The committee, however, criticised the Centre for opening up insurance sector to private players before amending General Insurance Business Nationalisation Act (Gibna) of 1972.

"To prevent flight of capital from India in the form of reinsurance premium and to ensure the development of our own strengths and resources to retain the risks within the country itself, GIC has been made to operate only in reinsurance arena under section 101(a)(8)(ii) of the Insurance Act, 1938," it said in a report to Parliament.

"Moreover, this measure is also in tune with provisions in Irda Act of 1999," the committee, headed by N Janardhana Reddy, said while agreeing to the amendment of Gibna without any modification.

However, the committee was critical on the government's haste in opening up the sector without considering the fate of GIC arms -- New India Assurance, National Insurance, Oriental Insurance and United India Insurance -- after getting delinked from the parent.

"The government should have anticipated the need to amend Gibna well in advance before licences were given to private companies," it said.

In their note of dissent, committee members Rupchand Pal and Prabodh Panda said: "Mergers of all the four general insurance companies is all the more required to increase their financial strength, reduce administrative costs prevent them from competing with each other".

The committee also okayed the Insurance (Amendment) Bill 2001, which paves the entry of brokers and cooperatives in the sector and permitting payment of premium through credit cards and the Internet.

The committee accepted the amendments without any modification, but asked the government to provide necessary safeguards to existing insurance agents.
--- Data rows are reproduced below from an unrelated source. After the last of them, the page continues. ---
First-principles data

4H-SiC (P63mc), interstitial N next to interstitial N, 4H polytype, charge 0, C1 symmetry, local vibrational mode: the 2nd highest of 5 found about its light atoms, shared by the defect's N and N
functional: RPBE at r2SCAN's lattice
harmonic frequency ω: 1228 cm^-1

bare silicon (001) surface with a 2×1 reconstruction, band of the Si-H stretch of SiH bonded to three Si (one mode per cell) at the reacting site after the step SnH4(g) → SnH3* + H* (at the two atoms of one dimer (bare Si and bare Si)), in-plane cell area of 2.4 nm²
functional: DFT-PBEsol
remark: not checked against measurements; the product may have lower forms
integrated IR absorption intensity per cell, polarised along the surface normal: 7.2 km/mol

NiCp(NO) adsorbed on Si-terminated NiSi2(111)
functional: detailed balance with unit sticking on rev-vdW-DF2
remark: this method missed its lab check on binding energies
log10(kd/s⁻¹) for desorption at 200 °C: 1.3
log10(kd/s⁻¹) for desorption at 300 °C: 4.1
log10(kd/s⁻¹) for desorption at 400 °C: 6.0

amorphous Si3N4 with surface densities of 4.3 NH2 and 4.3 NH per nm², reaction [CHO2]* + MoCl5 → Cl* + [CHO2]MoCl4 at a full inhibitor layer of HCOOH (bound by HCOOH + NH2* → CHO2* + NH3; 4.3 per nm²), 1.16 nm² periodic slab, gas held at 10 Pa
functional: transition-state theory on optB88-vdW//r2SCAN+rVV10
remark: not checked against measurements; its edge-sharing tetrahedra may be unusually reactive; one patch of a glass that a learned potential made; the slab has a lower form; with estimated vibrations
log10(k/s⁻¹) from the adsorbed state at 400 °C: -3.5

single gas-phase pair of neutral Cr and Ru atoms, lowest electronic state found, unrestricted calculation
functional: scalar-relativistic r2SCAN
number of excess majority-spin electrons at a distance of 0.25 Å: 0.00
number of excess majority-spin electrons at a distance of 0.3 Å: 0.00
number of excess majority-spin electrons at a distance of 0.35 Å: 0.00
number of excess majority-spin electrons at a distance of 0.4 Å: 0.00
number of excess majority-spin electrons at a distance of 0.45 Å: 0.00
number of excess majority-spin electrons at a distance of 0.5 Å: 2

aluminum and tantalum co-doped ZrO2, antipolar orthorhombic phase (Pbca), at 6.25% and 6.25% of cation sites, respectively, fully relaxed, single Zr28Al2Ta2O64 SQS
functional: r2SCAN+rVV10
effective coordination number of oxygen: 3.4
mean bond length at O sites: 2.124 Å

otherwise H-covered Si(110), reaction Ge2H6(g) → GeH3* + GeH3* (dissociative adsorption; GeH3 goes to the Si atom and GeH3 to the Ge atom) at two bonded surface atoms (bare Si and bare Ge), 1.25 nm² cell
functional: r2SCAN+rVV10
ZPE correction to the activation barrier, relative to the adsorbed state: -0.06 eV
ZPE correction to the transition state energy, referenced to the separated reactants: -0.04 eV
zero-point vibrational contribution to ΔE_ads in the pre-reaction state: 0.01 eV

In-Ga-Zn oxide (amorphous, 5:1:3 metal atomic ratio), In atom (bonded to 6 O at 2.07 to 2.30 Å), pristine structure from quench run 2
functional: HSE06 on r2SCAN geometries
remark: such values missed their lab check, which had only other elements; a learned potential made the glass
¹¹⁵In NQCC (C_Q): -218 MHz

the (11-26) twin boundary in WC-type TaN
functional: DFT-r2SCAN
nearest-neighbor N-N distance (shortest): 2.60 Å
minimum N-Ta internuclear distance: 2.04 Å
nearest-neighbor Ta-Ta distance (shortest): 2.79 Å

clean Mo(110) vs. a-Si3N4 bearing 4.3 NH2/nm² and 4.3 NH/nm², initial uptake of Mo(CO)6 after the inhibitor trimethoxy(phenyl)silane (100 Pa; a full layer wherever it stays), P_prec = 10 Pa
functional: transition-state theory on rev-vdW-DF2//r2SCAN+rVV10 (no better than guessing on published processes)
remark: this method missed its lab check on sticking probabilities; first steps on ideal surfaces, not a film's selectivity; one patch of a glass that a learned potential made; the slab has a lower form; this approach missed its lab check on selectivity; uptake on Mo(110) is rough
log10 of the Mo(110)/Si3N4 uptake rate ratio at 150 °C: 13.2
log10 of the Mo(110)/Si3N4 uptake rate ratio at 250 °C: 11.5
log10 of the Mo(110)/Si3N4 uptake rate ratio at 350 °C: 10.3

BaCu2As2 (I4/mmm, #139), relaxed using the r2SCAN functional
functional: HSE06 + Boltzmann transport with a constant mean free path
remark: the same calculation in r2SCAN missed its lab check
nH(295 K) from the magnitude of the mean Hall coefficient: 4.93 ×10²² cm⁻³
ratio of Hall mobility to mean free path (in nm) at 295 K: 0.770 cm² V⁻¹ s⁻¹

NH2/NH3-terminated AlN(0001), with NH2 on 3/4 and NH3 on 1/4 of the topmost Al atoms, reaction N-H* + Ru(PhEt)(Et-chd) → N-Ru(Et-chd)(PhEt·H)* (Ru(PhEt)(Et-chd) = (1-ethyl-1,4-cyclohexadiene)(ethylbenzene)ruthenium), 1.00 nm² periodic slab, gas held at 10 Pa
functional: transition-state theory on HSE06-D3(BJ)//r2SCAN+rVV10
remark: r2SCAN+rVV10 missed its lab check on sticking probabilities; a lower path may exist; crowded by its periodic images; the polar slab has an unscreened field; with estimated vibrations
log10(k/s⁻¹) from the adsorbed state at 250 °C: -20.4

α-cristobalite SiO2(101) with 4.9 Si-H per nm², O atom (in OH; bonded to H, and to Si of the surface) of reacted atomic O (turned into OH (with H from the slab, on Si)), surface coverage 0.61 nm⁻²
functional: PBEsol ΔSCF on r2SCAN+rVV10 geometries
remark: not checked against measurements; other products may be lower
XPS chemical shift of O 1s vs. O bonded to 2 H in H2O(g): -1.38 eV

cyclo[CH(CH2CH3)CH2CH2CH2CH2CH2]* → cyclo[C(CH2CH3)CH2CH2CH2CH2CH2]* + H* on Ru(10-15)
functional: harmonic transition-state theory on rev-vdW-DF2
remark: this method missed its lab check on barriers
log10(k1/s⁻¹), forward step, T = 200 °C: 7.7
log10(k1/s⁻¹), forward step, T = 300 °C: 8.5
log10(k1/s⁻¹), forward step, T = 400 °C: 9.1
log₁₀(k_−1/s⁻¹), reverse step, per site with θ = 1 for each reacting adsorbate, T = 300 °C: 5.3
base-10 logarithm of the reactive sticking coefficient at 300 °C: 0.0

gas-phase dissociative electron attachment e⁻ + tBu-dad → (CH3)2CNCHCHNC(CH3)3 + CH3⁻, parent molecule: 1,4-di-tert-butyl-1,4-diazabutadiene
functional: B2GP-PLYP-D3(BJ)//ωB97X-D3(BJ)
remark: not checked against measurements; spin-contaminated
0 K thermochemical limit for the reaction: 2.93 eV

SiI2⁻ formation by electron attachment to gas-phase SiI3 with loss of a neutral iodine atom
functional: B2GP-PLYP-D3(BJ)//ωB97X-D3(BJ)
remark: not checked against measurements
0 K thermochemical limit for the reaction: -0.11 eV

"Though the existing network of insurance agents have expanded the insurance business extensively in terms of volume and geographic spread within the country, yet there remains vast potential still to be tapped," it said in a report tabled in Parliament today.

The Bill contains provisions relating to the payment of commission and fee for insurance intermediaries, allowing flexibility in the eligibility of corporate agents.

"To accelerate growth and development of insurance sector in an even manner and benefit insuring public with wide range of products at competitive premium and speedy settlements, the institution of insurance intermediary should be introduced with specific safeguards and checks for a period of two years," it said.

The bill also contains the provisions for allowing a more flexible mode of payment or premium through the credit cards, smart cards and Internet. The amendment also envisages the distribution of surplus of life insurance business to the policyholders.

Reinsurance brokers who were keen to enter into direct broking business, are now having second thoughts as a result of the revised commission rates for agents that was issued on Thursday by the Insurance Regulatory and Development Authority (Irda). "With the rates reduced so drastically, even if we were to be given a few percentage more, it would not take care of our expenses," said a leading reinsurance broking firm. The broking community had anticipated a commission rate of 17.5 per cent when the Irda had announced last year that it would allow insurance companies to give up to 15 per cent commission to agents.